All of this is leading up to a vote in October. CREA has been engaging with members across the country, holding webinars and surveys. The feedback shows that the more people learn about the proposal, the more supportive they become. Many members initially think of Realtor.com and have concerns, but understanding the details changes their perspective. CREA has also been working closely with member boards and associations, who will be voting on behalf of their members. They've been attending meetings and answering questions to spread the word about "Realtor.ca Forward."

The vote is set for October 23rd. It requires a two-thirds majority vote to change CREA's Articles of Incorporation to allow for the wholly owned subsidiary. This is why the outreach and education efforts are so critical.
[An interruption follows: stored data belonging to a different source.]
Simulation summary

LDA run on GeSi2N4 in Pm, neutral N vacancy (site 6 of 8), 28-atom cell (remark: doubtful) finished: net spin magnetic moment per cell = 0.058 μB, highest spin moment of any atom = 0.028 μB
PBE+D3(BJ) run on GeSn3 in P2/m finished: mean density of states in a window of roughly ±0.4 eV centred on E_F = 0.114 states/eV per atom
HSE03 run on Sn2GeSi3N8 in C2, neutral Ge-on-Sn antisite, 28-atom cell finished: calculated largest gap near E_F = 2.740 eV, calculated occupied-unoccupied gap = 2.740 eV
PET-OMat-S (machine-learned potential) run on BaZn2 in Imma finished: volume = 29 Å³/atom
PBEsol run on orthorhombic YS (yttrium monosulfide) in Immm, #71 finished: mean density of states in a window of roughly ±0.4 eV centred on E_F = 0.423 states/eV per atom, Drude plasma energy ħω_p averaged over directions = 7.015 eV, orientation-averaged ρλ product = 9.477 10⁻¹⁶ Ω m²
r²SCAN run on rock-salt cadmium sulfide, S_i^{0}, 32-atom cell finished: largest displacement of a host atom = 0.965 angstrom
PBEsol+D3(BJ) run on orthorhombic PbSi2C3 in Imm2, #44, Ge_Si, 1 in 10 (remark: doubtful: it includes the strain energy of another functional's geometry) finished: ΔE_sub = 1.3 eV
MACE-MPA-0 (machine-learned potential) run on monoclinic In3GaAl2N6 in Cm, #8 finished: bulk modulus K = 136 GPa
PET-OMat-S (machine-learned potential) run on Co2ZrSi2 in I4/mmm, Ru substituting for Co, 1 in 10 finished: ΔE_sub = 0.2 eV
optB88-vdW run on Co3NiSi4 in R3 finished: mean density of states in a window of roughly ±0.4 eV centred on E_F = 0.336 states/eV per atom
PBE+D3(BJ) run on monoclinic HfZrS4 in C2/m, #12, two-dimensional (2D) nanosheet, 3 layers finished: cleavage energy = 0.4 J/m²
r²SCAN run on orthorhombic Hf2Zr2NbC3N2 in Imm2, #44 finished: average distance from Zr to its 6 nearest neighbors = 2.297 angstrom
SevenNet-l3i5 (machine-learned potential) run on HfO2 in P42/nmc, (100) surface, 10.8 Å film finished: surface energy = 1.0 J/m²
SevenNet-0 (machine-learned potential) run on In3Ga2P3As2 in Imm2, (010) surface, 8.1 Å film finished: surface energy = 0.5 J/m²
PBEsol+D3(BJ) run on rhombohedral RbAsF6 (rubidium hexafluoroarsenate) in R-3, #148, (11-20) facet, 3.8 Å film finished: electron affinity = 3.3 eV
PBEsol run on Si2GeSn in R3m, (11-20) surface, 6.1 Å film, hydrogen-capped finished: E_vac − E_VBM = 4.7 eV
PBE+D3(BJ) run on InAs (indium arsenide), thin film exposing the (110) face, about 9 Å thick finished: electron affinity = 4.0 eV
PBE run on tetragonal GeSi5N8 in I-4, #82, H_i^{0}, 28-atom cell finished: largest displacement of a host atom = 0.276 angstrom
PET-MAD-S 1.6 (machine-learned potential) run on (001) FeB-type zirconium monosilicide surface, 7.9 Å film finished: surface energy = 2.3 J/m²
PBEsol run on B1 barium oxide finished: volume = 21 Å³/atom
PBE run on rhombohedral TiSiC2 in R3m, #160 finished: lattice parameter along the a axis = 3.192 angstrom, cell parameter along the c axis = 16.11 angstrom
r²SCAN run on tetragonal PdAg3 in I4/mmm, #139 finished: formation enthalpy = -0.1 eV atom⁻¹
r²SCAN run on hexagonal LaAuIn in P-62m, #189 finished: mean density of states in a window of roughly ±0.4 eV centred on E_F = 0.511 states/eV per atom
PBEsol run on trigonal WMoSeTe3 in P3m1, #156, P_Te (site 1 of 3), 1 in 12 (remark: doubtful: the moment doesn't fit the electron count, so bands are partly filled on this k-mesh) finished: net spin magnetic moment per cell = 0.676 μB, highest spin moment of any atom = 0.190 μB
PBE run on cubic Ba4SeS3 in Pm-3m, #221 finished: bulk modulus K = 40 GPa
PBEsol run on trigonal SrMg2N2 in P-3m1, #164, Sr_i^{0}, 30-atom cell, from the pure elements (remark: doubtful: it includes the strain energy of another functional's geometry) finished: defect formation enthalpy ΔH_f = 6.2 eV
PBEsol run on rhombohedral MoRe3S4Te4 in R3m, #160, Al_Mo, 1 in 4 finished: mean density of states in a window of roughly ±0.4 eV centred on E_F = 0.329 states/eV per atom
r²SCAN run on rhombohedral Hf2Zr2N3 in R3m, #160, C_N (next to 3 Hf and 3 Zr), under -0.8% of biaxial strain in the (0001) plane (on the ordered crystal's own axes), 1 in 12 (remark: doubtful: it includes the strain energy of another functional's geometry) finished: ΔE_sub = 1.7 eV
PBEsol run on Hf2CN in P-3m1, neutral Hf vacancy, 36-atom cell, from the pure elements finished: defect formation enthalpy ΔH_f = 6.5 eV
LDA run on (110) NaCl-type strontium oxide surface, 3.6 Å film finished: mean NN distance = 2.273 angstrom, z_max − z_min of the slab's atomic positions = 1.611 angstrom, separation of the closest pair of atoms = 2.273 angstrom
MACE-MPA-0 (machine-learned potential) run on hexagonal HfZr2NbN4 in P-6m2, #187 finished: formation enthalpy = -1.6 eV atom⁻¹
LDA run on monoclinic HfZrP2Cl2 in Pm, #6, two-dimensional (2D) nanosheet, 1 layer (remark: doubtful) finished: electron affinity = 4.8 eV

What Happens After The Vote?

Regardless of the outcome, CREA will communicate the decision right away. Internally, they are already working on a transition plan in case the vote passes. The goal is for both Realtor.ca and CREA to be strong and effective. If the vote is yes, there will be a transition board formed, looking for a mix of Realtors and skilled technology professionals to lead the new entity. Members will be kept informed about these next steps.

Shifting Focus For CREA

If the proposal passes, the funding from member dues directed to Realtor.ca will lessen. This means CREA can refocus on its core mandates. They work with the federal government on housing policy, which is especially important given the current housing crisis. They also manage the national Realtor Code and work to build and protect the brand of Realtors, highlighting their importance in real estate transactions and their community involvement. While dues won't go down, the proportion going to Realtor.ca will decrease, allowing CREA proper to strategize on how best to serve Realtors through advocacy and reputation management.

Final Thoughts

Janice Myers emphasizes that CREA has a duty to protect Realtor.ca as a critical business asset. This "Realtor.ca Forward" project has involved extensive due diligence and outreach. They believe this is the right move for Realtor.ca to grow and innovate, continuing to be a great platform for both Realtors and consumers. The real estate landscape is always changing, and innovation is key to moving forward in ways that benefit everyone.